We are often reminded that as Christians we are to be “in” the world but not “of” the world. Here the term “world” is used equivocally, for we are “in” the world as the place of God’s creation where we dwell and experience life, but we are not supposed to be “of” the world—the world in this sense being the arena of apostasy, everything in the world that is not of God or is set against Him, the degeneracy of certain elements of our culture, etc. This idea has been taken, at least in part, from Jesus’ high-priestly prayer to the Father, for his disciples: “I am not praying for the world [in the negative sense]… they are not of the world, even as I am not of the world. I do not pray that you should take them out of the world, but that You should keep them from the evil one” (John 17:9, 14-15). Since He doesn’t ask them to be taken out of the world (the world He has created), they are to be in the world, but He also makes clear that they are not of the world, that is, not belonging to it, not following its godless ways (“I testify of it that its works are evil”; John 7:7).
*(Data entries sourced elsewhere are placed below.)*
{"formula": "Ti4NiRh", "sg": "P-62m, No. 189", "xc": "ML-r2SCAN", "v_m [km s⁻¹]": 3.24}
{"formula": "Ti2Nb2Ir2GaAl", "sg": "C222, No. 21", "xc": "ML-r2SCAN", "v_m [km s⁻¹]": 3.32}
{"formula": "CaRu4C4", "sg": "P21/m", "xc": "ML-r2SCAN", "v_m [km s⁻¹]": 4.11}
{"formula": "SrNbVO6", "sg": "P2_12_12_1, No. 19", "xc": "ML-r2SCAN", "v_m [km s⁻¹]": 3.48}
{"formula": "NbAu2Rh", "sg": "P4/mmm, No. 123", "xc": "ML-r2SCAN", "v_m [km s⁻¹]": 2.02}
{"formula": "GaSi3N5", "sg": "P-6, No. 174", "xc": "ML-r2SCAN", "v_m [km s⁻¹]": 6.18}
{"formula": "Sr8Si16Ni4Ag9Pd3", "sg": "P-4m2, No. 115", "xc": "ML-r2SCAN", "v_m [km s⁻¹]": 2.91}
{"formula": "Y2Mg4Al4B6WAu4", "sg": "P-6m2", "xc": "ML-r2SCAN", "v_m [km s⁻¹]": 3.51}
{"formula": "Ti3MoGe2", "sg": "Cmmm, No. 65", "xc": "ML-r2SCAN", "v_m [km s⁻¹]": 3.50}
{"formula": "Sr5AgGa2", "sg": "I4/mcm", "xc": "ML-r2SCAN", "v_m [km s⁻¹]": 1.75}
{"formula": "ScNi3Al9", "sg": "R32, No. 155", "xc": "ML-r2SCAN", "v_m [km s⁻¹]": 5.30}
{"formula": "Nb2V2CoNi", "sg": "Amm2, No. 38", "xc": "ML-r2SCAN", "v_m [km s⁻¹]": 3.52}
{"formula": "Sc2MgRh3", "sg": "P-42m", "xc": "ML-r2SCAN", "v_m [km s⁻¹]": 3.30}
{"formula": "Y12Si2SnTe9", "sg": "Pmm2, No. 25", "xc": "ML-r2SCAN", "v_m [km s⁻¹]": 2.82}
{"formula": "Rb3Ca9P7", "sg": "P1, No. 1", "xc": "ML-r2SCAN+rVV10", "v_m [km s⁻¹]": 2.91}
{"formula": "ZrAuAs", "sg": "P-62m, No. 189", "xc": "ML-r2SCAN", "v_m [km s⁻¹]": 2.13}
{"formula": "C17H14CoI2O4", "sg": "P-1, No. 2", "xc": "ML-r2SCAN+rVV10", "v_m [km s⁻¹]": 1.79}
{"formula": "Sc2Au2In", "sg": "Cmmm, No. 65", "xc": "ML-r2SCAN", "v_m [km s⁻¹]": 2.22}
{"formula": "Ca4CoCu6Pt", "sg": "F-43m", "xc": "ML-r2SCAN", "v_m [km s⁻¹]": 2.50}
{"formula": "Ba2MgZn2As2O2", "sg": "I4/mmm, No. 139", "xc": "ML-r2SCAN", "v_m [km s⁻¹]": 2.96}
{"formula": "FeIn5Se8", "sg": "C2, No. 5", "xc": "ML-r2SCAN+rVV10", "v_m [km s⁻¹]": 1.80}
{"formula": "SrCr2InSn", "sg": "P4/nmm", "xc": "ML-r2SCAN", "v_m [km s⁻¹]": 2.52}
{"formula": "Ga2SeS2", "sg": "R-3m, No. 166", "xc": "ML-r2SCAN+rVV10", "v_m [km s⁻¹]": 2.37}
{"formula": "Cs3FeF6", "sg": "P2_1/c, No. 14", "xc": "ML-r2SCAN+U", "v_m [km s⁻¹]": 1.80}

All this is true, but perhaps does not exhaust the meaning of being in the world and not of it, since it is mainly a negative approach, that is: be not of the world so as to avoid all its evils.
He begins by saying: “Why do you live as if you still belonged to the world?” (Col. 2:20). This presupposes that Christians know who they are, what God has done for them, and what their destiny is. The negative part is that Christians have “died” to the world, that is, have severed their inordinate worldly attachments and have thus become free to focus on divine and eternal matters. Therefore, he says in another place, let “those who deal with the world act as though they had no dealings with it, for the form of this world is passing away. I want you to be free from anxieties” (1Cor. 7:31-32). Again he says that our citizenship is in Heaven, so we ought not get so entangled in the world’s affairs that we lose sight of our reason for being here in the first place. We ought not adopt a “Heaven can wait” attitude while we attempt to make our fortunes here and now.
To be a Christian is to live a radically different form of life than those who are not—though externally it may not at first glance seem so different—but unfortunately the Christian Gospel has become so watered down, so compromised with the world as to seem to require little more than a bit of religious practice pasted onto an otherwise worldly life. But to accept that is to deny true Christianity and Christ as well.
In order to be not “of this world,” we have to be “of God,” of Christ, that is, belonging to the world of the Spirit, of Heaven, of the grace and truth and love of the Lord. We are in this world, which is so often set against God, so as to witness to the real world, the world “hidden with Christ in God,” the world we enter through faith, the sacraments and prayer, and to which we bear witness by the way we live. To be not of this world is not simply to avoid its evils, but to infuse it with good, to help win it back for God, who so loved the world that He gave his only Son to save it.
We can’t help but be in the world as long as we live. But we have a choice about being of the world. Let us make no mistake: to be “of the world” is to be “not of God” (see John 8:23, 47, and James 4:4). And the only thing that matters on Judgment Day—which means the only thing that ultimately matters at all—is to be found to be of God.